Elaborate Floral Installations
Flowers are stunning — and they're dead by Monday. Focus florals on one or two high-impact spots (the march-in arch, the main table) rather than every corner of the venue. For the rest, lean on decor that delivers more drama per dollar: electronic candles for that golden-hour glow all night long, flowy drapes to transform a plain ballroom, or projected lighting. Your photos will look just as magical, and your wallet will thank you.

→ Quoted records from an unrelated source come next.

When L12 LaPb3 [Pm-3m, cubic] is calculated with PBE (remark: doubtful), the mean Fermi velocity is 4.969 10⁵ m/s.

We ran revPBE on orthorhombic PdNiSi [Amm2, orthorhombic] (remark: doubtful: it includes the strain energy of another functional's geometry) and found that its energy of formation is -0.50 eV/atom.

We ran HSE06@PBE on Li2ZnSnS4 [I-42m] and found that its theoretical smallest direct gap is 2.743 eV. When Li2ZnSnS4 (Pc) is measured, the band gap is 2.87 eV (powder, diffuse reflectance).

We ran PBEsol on PbFCl-type SrFCl ((001) biaxial strain, ε = -1.2%) and found that its static permittivity is 8.3. Measurements on unstrained SrFCl (P4/nmm) find a static permittivity of 8.2 (in the basal plane).

When Zn3SeTe2 [I-4m2] is calculated with PBEsol (remark: doubtful), the static permittivity is 11.4.

We ran PBEsol on orthorhombic ordered Hf0.75Ti0.25O2 [Immm, orthorhombic] ([100] axis strained uniaxially by +1.5%) (remark: doubtful) and found that its mean electron mass is 1.48 m_e.

We ran PBEsol on rhombohedral CdPtAs2 [R3m, rhombohedral] and found that its theoretical band gap is 0.00 eV.

When tetragonal Na2WF4Cl2 [P4/mmm, tetragonal] is calculated with PET-MAD-S 1.6 (machine-learned potential) (remark: doubtful: it relaxed to a cell whose proportions differ from the given one's by over 8%), the volume is 20.2 Å³/atom.

When cubic In [Pm-3m, cubic] (at a pressure of 1 GPa) is calculated with PET-OMAD-S (machine-learned potential), the volume is 26.8 Å³/atom. Experiment gives In (I4/mmm) at ambient pressure a volume of 25.49 Å³/atom (diffraction).

When orthorhombic W2MoSe9 [Cmmm, orthorhombic] is calculated with PET-OMAD-S (machine-learned potential), the bulk modulus is 61 GPa.

We ran PBEsol on HgAlGaS4 [P2] (+4.5% shear strain between [010] and [100]) and found that its energy relative to the unstrained cell is 4.606 meV/atom and its shear stress is 1.479 GPa.

We ran PBE on tetragonal ordered GaP0.4As0.6 [I-4m2, tetragonal] and found that its volume is 22.7 Å³/atom.

We ran PET-OMat-S (machine-learned potential) on cubic PtMn3 [Pm-3m, cubic] (remark: not the ground state; without LO-TO splitting) and found that its top optical phonon is 229 cm-1.

We ran PBEsol on an ultrathin sheet of PtS2 and found that its ionization energy is 6.35 eV.

We ran PET-MAD-S 1.6 (machine-learned potential) on cubic Zn3O4 [Fd-3m, cubic] and found that its volume is 10.5 Å³/atom.

We ran PET-MAD-S 1.6 (machine-learned potential) on monoclinic PtNi3GeSi3 [Pm, monoclinic] ((010) biaxial strain, ε = +4.5%) and found that its volume is 13.4 Å³/atom.

When wurtzite CdS [P6_3mc, hexagonal] is calculated with SevenNet-0+D3(BJ) (machine-learned potential), the shear modulus (Hill average) is 13.19 GPa, the Young's modulus (Hill average) is 36.83 GPa, the elastic constant C11 is 77.74 GPa, the elastic constant C12 is 53.76 GPa, the elastic constant C13 is 45.36 GPa and the elastic constant C33 is 86.99 GPa. In the lab, it shows a shear modulus of 15 GPa, a Young's modulus of 42 GPa (hexagonal, polycrystal, 293 K), a C11 of 81 GPa (wurtzite, single crystal, isothermal, static bending and torsion), a C12 of 53.2 GPa (hexagonal, single crystal, constant electric field), a C13 of 46.2 GPa (single crystal, 298 K) and a C33 of 93.97 GPa (quoted from Bolef et al.).

We ran LDA on hexagonal AlB3As4 [P-6m2, hexagonal] and found that its volume is 20.2 Å³/atom.

We ran PBEsol on β-Ga2O3 [C2/m, monoclinic] and found that its volume is 10.6 Å³/atom. In experiments on it, the volume is 10.44 Å³/atom (273 K, diffraction).

We ran MACE-MPA-0 (machine-learned potential) on KLaNb2O6 [P4/mmm] and found that its bulk modulus is 176 GPa.

We ran PBE on Mo3Ga [Pm-3n] (on the lattice of Mn3Ga) and found that its density of states within about 0.2 eV of the Fermi level is 0.237 states/eV per atom.

When Co2Au2In3Al3 [Pm] (-1.2% biaxial strain in the (001) plane) is calculated with PBE, the volume is 17.9 Å³/atom.

We ran PBE+U on trirutile Cr2TeO6 and found that its net moment is 0.00 μB/atom.

We ran LDA on tetragonal MnFeSe2 [P-4m2, tetragonal] ((001) biaxial strain, ε = -1.2%) and found that its density of states within about 0.2 eV of the Fermi level is 0.876 states/eV per atom, its mean Fermi velocity is 2.184 10⁵ m/s, its spin polarisation near the Fermi level is -25.45 % and its largest spin moment on one atom is 1.101 μB.

When rhombohedral Ni3Ru [R-3m, rhombohedral] is calculated with LDA (remark: doubtful: it includes the strain energy of another functional's geometry), the energy of formation is 0.16 eV/atom.

When tetragonal Al3AsSb2 [I-4m2, tetragonal] is calculated with r2SCAN, the energy of formation is -0.35 eV/atom.

When orthorhombic AgIn2Sn2 [Fmm2, orthorhombic] is calculated with TPSS, the energy of formation is 0.03 eV/atom.

We ran r2SCAN on a sheet of ScTeCl (+3.6% uniaxial strain in its plane, at right angles to a shortest lattice vector) and found that its lowest optical phonon at the zone centre (negative if imaginary) is 30.02 cm⁻¹.

When monoclinic Li4RuIrO6 [C2, monoclinic] ((010) biaxial strain, ε = +0.8%) is calculated with PBE, the lattice constant a is 5.155 Å, the lattice constant b is 8.799 Å, the lattice constant c is 5.222 Å, the density is 6.194 g/cm³, the mean distance to the nearest neighbour is 2.053 Å and the shortest distance from O to its first shell of neighbours is 2.016 Å.

We ran PBE+D3 on trigonal In4TeSeS2 [P3m1, trigonal] (remark: without LO-TO splitting) and found that its top optical phonon is 253 cm-1.

When orthorhombic Li3SbO4 [Pmn2_1, orthorhombic] is calculated with PBEsol, the mean electron mass is 0.52 m_e.

We ran PBE on CsCl-type NbRu and found that its volume is 15.9 Å³/atom. Experimentally, it has a volume of 16.14 Å³/atom (diffraction).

Save-the-dates and Paper Suites
A beautiful digital invite is now the norm across Asia, and guests genuinely prefer them — easier to RSVP, easier to share with family group chats. Save the printing budget for something that lasts. Print just one set for keepsakes and flatlay photoshoot.

Designer Shoes
Comfort is king. You'll be on your feet from morning tea ceremony to midnight send-off, and nobody is looking at your feet in the few photos where they actually show. A comfortable pair you can dance in beats a designer pair you can't walk in.
Wedding Day Transport Upgrades.
A vintage car for a 10-minute ride between venues is a lovely photo and an expensive one. Unless you plan to maximise it's rental value by doubling it up as a bridal portrait backdrop, a clean and comfortable ride does the same job.

The One Rule of Thumb
We know — none of this is easy. Every line on that budget spreadsheet feels important, because it is. This is one of the biggest days of your life, and wanting it all is completely understandable.
So here's the rule of thumb we keep coming back to: splurge on what you'll still have in 20 years, save on what ends with the night. The photos, the memories your guests carry home, the outfits in the album — those compound. The favours, the extra florals, the content creator, the fifth outfit change — those don't.
Sit down together, pick your top three splurges, and protect that budget fiercely. Everything else can flex. And remember — the best weddings aren't the most expensive ones. They're the ones where the couple looked genuinely happy, well-fed guests were dancing, and nobody was stressed about a centrepiece. That's always been within reach.